Below are records; count the lines that contain "surface" and state only that count.

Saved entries
= Beginning of Section =

Computed values

Calculations on Y2CoAs (Amm2, #38) with DFT (r2SCAN) yield a resistivity times mean free path along worst axis of 150 ×10⁻¹⁶ Ω m².
With DFT (r2SCAN), we obtain for ordered Ba0.5Ca0.5Mg (P4/mmm, #123) a states at the Fermi level per eV per atom of its element (Ba 5d) of 1.02 and a states at the Fermi level per eV per atom of its element (Ca 3d) of 0.79.
Calculations on Sb2Se (P1, #1) with r2SCAN+rVV10 yield a formation energy of -0.06 eV per atom.
With hybrid DFT (HSE06), we obtain for KCaCoCl5 (C2/c, #15) a sizes of the largest moments within atomic spheres (Co) of 2.61 μB.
{"compound": "Sr2Ga3Si", "space_group": "P-6m2", "method": "DFT (r2SCAN)", "volume per atom [Å3/atom]": 25}
{"compound": "NbTcAl", "space_group": "#63", "method": "DFT (r2SCAN)", "volume per atom [Å3/atom]": 16}
{"compound": "EuAuSi", "space_group": "#187", "method": "DFT (r2SCAN)", "volume per atom [Å3/atom]": 23}
{"compound": "bismuth oxide", "space_group": "#62", "method": "DFT (r2SCAN)", "volume per atom [Å3/atom]": 17, "expt.": "Bi2O3 (P-421c): volume 16.91 Å³/atom (diffraction)"}
{"compound": "CrF3", "space_group": "P6/mmm", "method": "r2SCAN+U", "volume per atom [Å3/atom]": 15}
{"compound": "chalcopyrite silver aluminum telluride", "method": "DFT (r2SCAN)", "volume per atom [Å3/atom]": 31, "expt.": "volume 29.31 Å³/atom (diffraction)"}
{"compound": "RaBaFe4O8", "space_group": "#149", "method": "r2SCAN+U", "volume per atom [Å3/atom]": 17}
{"compound": "K2Fe2O(AsO4)2", "space_group": "Pnma", "method": "r2SCAN+U", "volume per atom [Å3/atom]": 15}
{"compound": "NiMnS2", "space_group": "#186", "method": "hybrid DFT (HSE06)", "volume per atom [Å3/atom]": 16}
{"compound": "KPtBe2", "space_group": "#166", "method": "r2SCAN+rVV10", "volume per atom [Å3/atom]": 20}
{"compound": "NaInSe2", "space_group": "#166", "method": "hybrid DFT (HSE06)", "volume per atom [Å3/atom]": 24, "expt.": "volume 23.79 Å³/atom (diffraction)"}
{"compound": "NaAu3Hf3O8", "space_group": "#166", "method": "DFT (r2SCAN)", "volume per atom [Å3/atom]": 15}
{"compound": "aluminum phosphate", "space_group": "#111", "method": "DFT (r2SCAN)", "volume per atom [Å3/atom]": 12, "expt.": "AlPO4 (P3121): volume 12.89 Å³/atom (diffraction)"}
{"compound": "TiW2O6", "space_group": "#136", "method": "DFT (r2SCAN)", "volume per atom [Å3/atom]": 11}
{"compound": "LiMgMn2S4", "space_group": "#1", "method": "DFT (r2SCAN)", "volume per atom [Å3/atom]": 21}
{"compound": "AlCrF6", "space_group": "#225", "method": "DFT (PBE)", "volume per atom [Å3/atom]": 13}
{"compound": "N2S3O", "space_group": "#9", "method": "r2SCAN+D4", "volume per atom [Å3/atom]": 19}
{"compound": "SnNbS3", "space_group": "#14", "method": "DFT (r2SCAN)", "volume per atom [Å3/atom]": 23}
{"compound": "NaCrTe2", "space_group": "#227", "method": "DFT (PBE)", "volume per atom [Å3/atom]": 26}
{"compound": "K3CuC4", "space_group": "#72", "method": "DFT (r2SCAN)", "volume per atom [Å3/atom]": 24}
{"compound": "NaBi(CO3)2", "space_group": "#155", "method": "hybrid DFT (HSE06)", "volume per atom [Å3/atom]": 13}
{"compound": "C28P10OCl6", "space_group": "#1", "system": "without spin polarization", "method": "r2SCAN+rVV10", "volume per atom [Å3/atom]": 15}
{"compound": "K2Be(SO4)2", "space_group": "#1", "method": "hybrid DFT (HSE06)", "volume per atom [Å3/atom]": 15}
{"compound": "Cr3GaC", "space_group": "#221", "method": "DFT (r2SCAN)", "volume per atom [Å3/atom]": 12}
{"compound": "RaBa3Nb2O9", "space_group": "#150", "method": "DFT (PBEsol)", "volume per atom [Å3/atom]": 17}
{"compound": "TcMnGa2", "space_group": "#225", "method": "DFT (PBE)", "volume per atom [Å3/atom]": 14}
{"compound": "FeCrO3", "space_group": "R-3", "method": "DFT (r2SCAN)", "volume per atom [Å3/atom]": 10}
{"compound": "Ca2MnWO6", "space_group": "R3", "method": "r2SCAN+U", "volume per atom [Å3/atom]": 12}
{"compound": "Ac2V2O3Te2", "space_group": "I4/mmm", "method": "DFT (r2SCAN)", "volume per atom [Å3/atom]": 20}
{"compound": "LuHfNbO6", "space_group": "P21", "method": "DFT (r2SCAN)", "volume per atom [Å3/atom]": 11}
{"compound": "MgNiMnF6", "space_group": "C2/m", "method": "DFT (PBE)", "volume per atom [Å3/atom]": 12}
{"compound": "SrMg2Pd", "space_group": "#63", "method": "DFT (r2SCAN)", "volume per atom [Å3/atom]": 25}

1. Ti3AgTe6 [R-3, no. 148]: r2SCAN+rVV10 field gradient Vzz (Ag) -1.63 ×10²¹ V/m², field gradient's asymmetry (Ag) 0.00, field gradient Vzz (Te) -10.6 ×10²¹ V/m², field gradient's asymmetry (Te) 0.87
2. Y4BBr6 [C2/c, no. 15]: r2SCAN+rVV10 mean Bader basin volume (Y) 15.8 Å³, mean Bader basin volume (B) 26.1 Å³, mean Bader basin volume (Br) 36.0 Å³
Computed values

1. VHf4C3As2 (P-3m1, no. 164): PBEsol (remark: the magnetic order is undecided) site magnetic moment (max.) 0.27 μB, magnetisation μ_0M 0.00 T, Fermi-level spin polarization magnitude 0.00 %, magnetic energy difference ΔE = E_other − E_FM (lowest-energy other order) -1 meV per magnetic atom
2. tetragonal MgF2, (210) face: r2SCAN surface formation energy 0.93 J/m^2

Computed values

Formula & Case & Functional & Remark & Result \\
\hline
the reaction cyclo[CH(O)CHCHCHCHCH]* → C6H6* + O* on Mo(110) & - & RPBE//rev-vdW-DF2 & - & activation barrier from the adsorbed reactant 0.26 eV \\
Hf0.5Zr0.5O2/SiO2 on Si(001) & Hf atom (bonded to 5 O at 1.89 to 2.17 Å; 2.8 Å into the amorphous Hf0.5Zr0.5O2 from the SiO2/Hf0.5Zr0.5O2 interface nearest the channel's lower face) in a stack & r²SCAN ΔSCF on HSE06 geometries & atoms' shifts narrowly missed their lab check; one small model of the interface; a final state kept from drawing electrons into an empty level; the frozen core made Hf's shifts 21% too large in test molecules & core-level Hf 4f binding-energy shift (relative to the mean line inside the amorphous Hf0.5Zr0.5O2) 0.01 eV \\
amorphous 5:1:3 indium-gallium-zinc oxide & O atom (neighbours Zn at 1.84 Å (which has 3 O), Zn at 2.01 Å (5 O), In at 2.18 Å (6 O), In at 2.22 Å (6 O); 3.13 Å from the defect) at an O vacancy (charge +2; the missing O was bonded to 1 Ga and 2 Zn; nearest metals Zn at 2.4 Å, Zn at 2.5 Å, Ga at 2.7 Å, In at 2.9 Å and Ga at 3.4 Å) & LAK with a full core hole on r²SCAN geometries & such values missed their lab check; a learned potential made the glass & shift of the onset of the O K-edge absorption (relative to the same atom without the defect) -0.97 eV; shift of the centroid of the O K-edge absorption (relative to the same atom without the defect) 0.07 eV \\
gaseous TiCp(NMe2) & name: (cyclopentadienyl)(dimethylamido)titanium & B2GP-PLYP-D3(BJ)//ωB97X-D3(BJ) & the singlet is spin-contaminated, so the true gap is probably about twice this & electronic energy of the singlet relative to the triplet 0.32 eV \\
α-cristobalite SiO$_2$(101) with 4.9 Q³ silanols/nm² & C atom (in C2H7HfO3Zn; bonded to 3 H and C) of the adsorbed product of the step Hf-O-H* + ZnEt2 → Hf-O-ZnEt* + C2H6 (earlier: HfCl4 binds at O-H and loses Cl as HCl, then H2O replaces the grafted group's Cl with OH, releasing HCl (three times)), coverage 0.61 per nm² & HSE06 ΔSCF on r²SCAN+rVV10 geometries & not checked against measurements; the product may have lower forms & core-level C 1s binding-energy shift (relative to C bonded to 3 H and C in gaseous ZnEt2) -0.30 eV \\
interstitial N$_2$ in a-In$_2$O$_3$ & at a site beside a void where it rests at charge 0 as an N2 molecule, with N bonded to no metal, and N bonded to no metal, Fermi level at the conduction band minimum, against N2 gas & HISS & a learned potential made the glass; not checked against measurements; without dispersion; one site in one model & formation energy (charge 0) 0.96 eV \\
β-Si3N4(0001) with 6.0 NH2 and 6.0 NH per nm² & reaction N-H* + SiMe3(OMe) → N-SiMe3* + MeOH (first ligand exchange), 1.50 nm² cell & rev-vdW-DF2//r²SCAN+rVV10 & not checked against measurements & adsorption energy before reaction (negative if bound) -0.43 eV; reaction energy (from the separated reactants to the separated products) 0.20 eV; reaction energy (from the separated reactants to the adsorbed products, before desorption) 0.03 eV; desorption energy of the gaseous product 0.17 eV \\
intralayer interstitial Si in free-standing monolayer WS$_2$ (2H phase) & - & dielectric-dependent range-separated hybrid r²SCAN & the same atoms are lower as another defect; such values missed their lab check & transition level above valence band (+1/0) 0.74 eV; transition level below conduction band (+1/0) 2.19 eV; transition level relative to the vacuum level (+1/0) -5.69 eV; transition level above valence band (0/-1) 2.56 eV; transition level below conduction band (0/-1) 0.37 eV; transition level relative to the vacuum level (0/-1) -3.87 eV \\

Computed values

According to CHGNet 0.3.0 (machine-learned potential), cubic Laves phase TaCo₂ has a volume of 12.7 Å³/atom. As measured, it has a volume of 12.59 Å³/atom (diffraction).
According to GGA-PBE, YGa₃InN₅ (space group Imm2, no. 44) has a volume of 11.6 Å³/atom.
At the DFT-LDA level, PtCuAl2 (space group P2/m) (+1.5% biaxial strain in the (001) plane) shows a volume of 13.9 Å³/atom.
At the MACE-MPA-0 (machine-learned potential) level, IrMoO5 (space group Amm2) shows a volume of 13.6 Å³/atom.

ordered Cs$_{0.5}$K$_{0.5}$CdSb in P-3m1 / PET-MAD-S 1.6 (machine-learned potential) / bulk modulus B: 23 GPa
In$_2$BSb$_3$(1 0 0) surface in I-4m2, 8.5 Å film / DFT-PBEsol / density of states N(E) averaged over approximately E$_F$ ± 0.2 eV: 0.223 states/eV per atom
HfPdSb in Pnma, (010) surface, 8.7 Å film / PET-MAD-S 1.6 (machine-learned potential) / surface energy: 1.19 J/m^2
AlPS$_2$Se$_2$ in P222, neutral aluminum vacancy defect (next to 4 S), 24-atom cell / DD-r2SCANH / theoretical largest gap near E$_F$: 2.332 eV / theoretical electronic gap between occupied and empty levels: 2.332 eV / total spin magnetic moment of the cell: 1 μB / largest single-site spin moment (m$_{max}$): 0.306 μB
SnW2MoS8 in Pmm2, P substituting for S (next to 1 Mo and 2 W), 1 in 16 / HSEsol / density of states N(E) averaged over approximately E$_F$ ± 0.4 eV: 0.198 states/eV per atom
SrCuAsF in P4/nmm, (100) surface, 10.2 Å film / MS1 / density of states N(E) averaged over approximately E$_F$ ± 0.2 eV: 0.265 states/eV per atom
Mg3N2 in R-3c, (11-20) surface, 10.8 Å film / hybrid DFT (HSE06) / theoretical smallest valence-to-conduction band gap at the same k-point: 1.365 eV; vs expt.: bulk Mg3N2 (anti-bixbyite, Ia-3): band gap 2.8 eV
Mg13Co in C2/m, neutral Mg vacancy (site 1 of 5), 28-atom cell / DFT-PBEsol / density of states N(E) averaged over approximately E$_F$ ± 0.4 eV: 0.455 states/eV per atom
CaPtZn$_3$(1 1 0) surface in Cmcm, 20.5 Å film / DFT-PBEsol / theoretical band gap: 0.00 eV
pyrite-type GeN$_2$, rhenium substituting for germanium, 1 in 8 / MVS / total spin magnetic moment of the cell: 3 μB / largest single-site spin moment (m$_{max}$): 2.304 μB
NbV$_2$Ir$_5$ in Amm2 / MS1 / density of states N(E) averaged over approximately E$_F$ ± 0.4 eV: 0.734 states/eV per atom / alloy formation enthalpy from the Amm2 parent compounds V$_3$Ir$_5$ and Nb$_3$Ir$_5$: 4.572 meV atom⁻¹
FeIr$_3$ in Pm-3m / DFT (LDA) / density of states N(E) averaged over approximately E$_F$ ± 0.4 eV: 1.176 states/eV per atom / spin polarisation of the electronic states near the Fermi level: 0.06 %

DFT results

Compound & Space group & Functional & Result \\
\hline
monoclinic C$_{16}$H$_{12}$K$_2$O$_6$ & P2$_1$/c, No. 14 & r2SCAN+rVV10 & mean K Bader volume 19.8 Å³; mean H Bader volume 6.3 Å³; mean C Bader volume 9.3 Å³; mean O Bader volume 16.5 Å³ \\
hexagonal BaZnGe & P6$_3$/mmc, No. 194 & DFT-r2SCAN & mean Ba Bader volume 28.8 Å³; mean Zn Bader volume 21.7 Å³; mean Ge Bader volume 32.2 Å³ \\
orthorhombic cadmium niobate (Cd$_2$Nb$_2$O$_7$) & Ima2, No. 46 & DFT-r2SCAN & mean Cd Bader volume 15.3 Å³; mean Nb Bader volume 8.8 Å³; mean O Bader volume 13.2 Å³ \\
cubic Ca$_4$P & Pm$\bar{3}$m, No. 221 & r2SCAN+rVV10 & mean Ca Bader volume 33.9 Å³; mean P Bader volume 45.4 Å³ \\
monoclinic Ba$_2$VSe$_5$ & Cm, No. 8 & r2SCAN+rVV10 & mean Ba Bader volume 27.9 Å³; mean V Bader volume 10.3 Å³; mean Se Bader volume 33.7 Å³ \\
tetragonal Fe$_2$AlSi & P4/mmm, No. 123 & DFT-r2SCAN & mean Fe Bader volume 14.0 Å³; mean Al Bader volume 4.7 Å³; mean Si Bader volume 10.3 Å³ \\
orthorhombic CaRu$_2$SiC & Cmcm, No. 63 & DFT-r2SCAN & mean Ca Bader volume 12.2 Å³; mean Ru Bader volume 18.0 Å³; mean Si Bader volume 14.4 Å³; mean C Bader volume 13.0 Å³ \\
monoclinic Mg$_2$AlSn & P2$_1$/m, No. 11 & DFT-r2SCAN & mean Mg Bader volume 7.9 Å³; mean Al Bader volume 31.2 Å³; mean Sn Bader volume 46.0 Å³ \\
orthorhombic MgZn$_5$Al & Pnma, No. 62 & DFT-r2SCAN & mean Mg Bader volume 7.0 Å³; mean Zn Bader volume 17.8 Å³; mean Al Bader volume 13.8 Å³ \\
cubic SrAg$_4$F$_{12}$ & Im$\bar{3}$m, No. 229 & DFT-r2SCAN & mean Ag Bader volume 13.8 Å³; mean Sr Bader volume 16.5 Å³; mean F Bader volume 14.8 Å³ \\
rhombohedral Sc$_4$Pt$_2$Al & R$\bar{3}$m, No. 166 & DFT-r2SCAN & mean Sc Bader volume 11.8 Å³; mean Pt Bader volume 36.1 Å³; mean Al Bader volume 19.4 Å³ \\
tetragonal Ni$_2$RhGa & P4/mmm, No. 123 & DFT-r2SCAN & mean Ni Bader volume 11.1 Å³; mean Rh Bader volume 15.4 Å³; mean Ga Bader volume 10.9 Å³ \\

DFT results

- the transition state of the gas-phase protolysis Co(acac)2 + HCl → Co(acac)Cl + Hacac, quartet path; Hacac: acetylacetone (enol), acac: acetylacetonate: ωB97X-D3(BJ) d(Co–O) of the breaking bond 1.99 Å, Mayer bond order of the scissile cobalt–oxygen bond 0.72, d(H–Cl) of the breaking bond 1.41 Å, Mayer bond order of the scissile hydrogen–chlorine bond 0.70, distance between the Co and Cl atoms of the bond being made 2.58 Å, Mayer bond index for the forming Co-Cl bond 0.35
- gaseous CoOF2, name: difluorooxocobalt: ωB97X-D3(BJ) R_Co–O 1.561 Å, center-to-ligand Co-F separation 1.710 Å, angle between two Co–F bonds 147 deg, angle subtended at Co by F and O 106 deg
- the reactant complex of the gas-phase ligand exchange Co(acac)2 + BH3 → CoH(acac) + BH2OC(CH3)(CHC(CH3)(O)), quartet; acac: acetylacetonate: ωB97X-D3(BJ) Co–O distance (bond broken in the reaction) 1.99 Å, MBO of the Co–O bond that breaks in the reaction 0.76, B–H distance (bond broken in the reaction) 1.23 Å, MBO of the B–H bond that breaks in the reaction 0.89, cobalt–hydrogen distance for the bond that the reaction forms 2.35 Å, Mayer bond index of the Co-H bond that the reaction creates 0.09
- intermediate of the gas-phase ligand exchange Co(acac)2 + AlH3 → CoH(acac) + AlH2(acac), quartet, with both the old and the new bonds; acac: acetylacetonate: ωB97X-D3(BJ) Co–O distance (bond broken in the reaction) 2.01 Å, MBO of the Co–O bond that breaks in the reaction 0.55, Al–H distance (bond broken in the reaction) 1.69 Å, MBO of the Al–H bond that breaks in the reaction 0.59, cobalt–hydrogen distance for the bond that the reaction forms 1.75 Å, Mayer bond index of the Co-H bond that the reaction creates 0.40
- gaseous Co(acac)2, name: bis(acetylacetonato)cobalt: ωB97X-D3(BJ) center-to-ligand Co-O separation 1.948 Å, minimum O-Co-O angle 96 deg, ∠(O–Co–O)_max 117 deg
- gaseous CoOBr, name: bromooxocobalt: ωB97X-D3(BJ) R_Co–O 1.617 Å, R_Co–Br 2.267 Å, angle subtended at Co by Br and O 180 deg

= End of Section =

Answer for the task:
6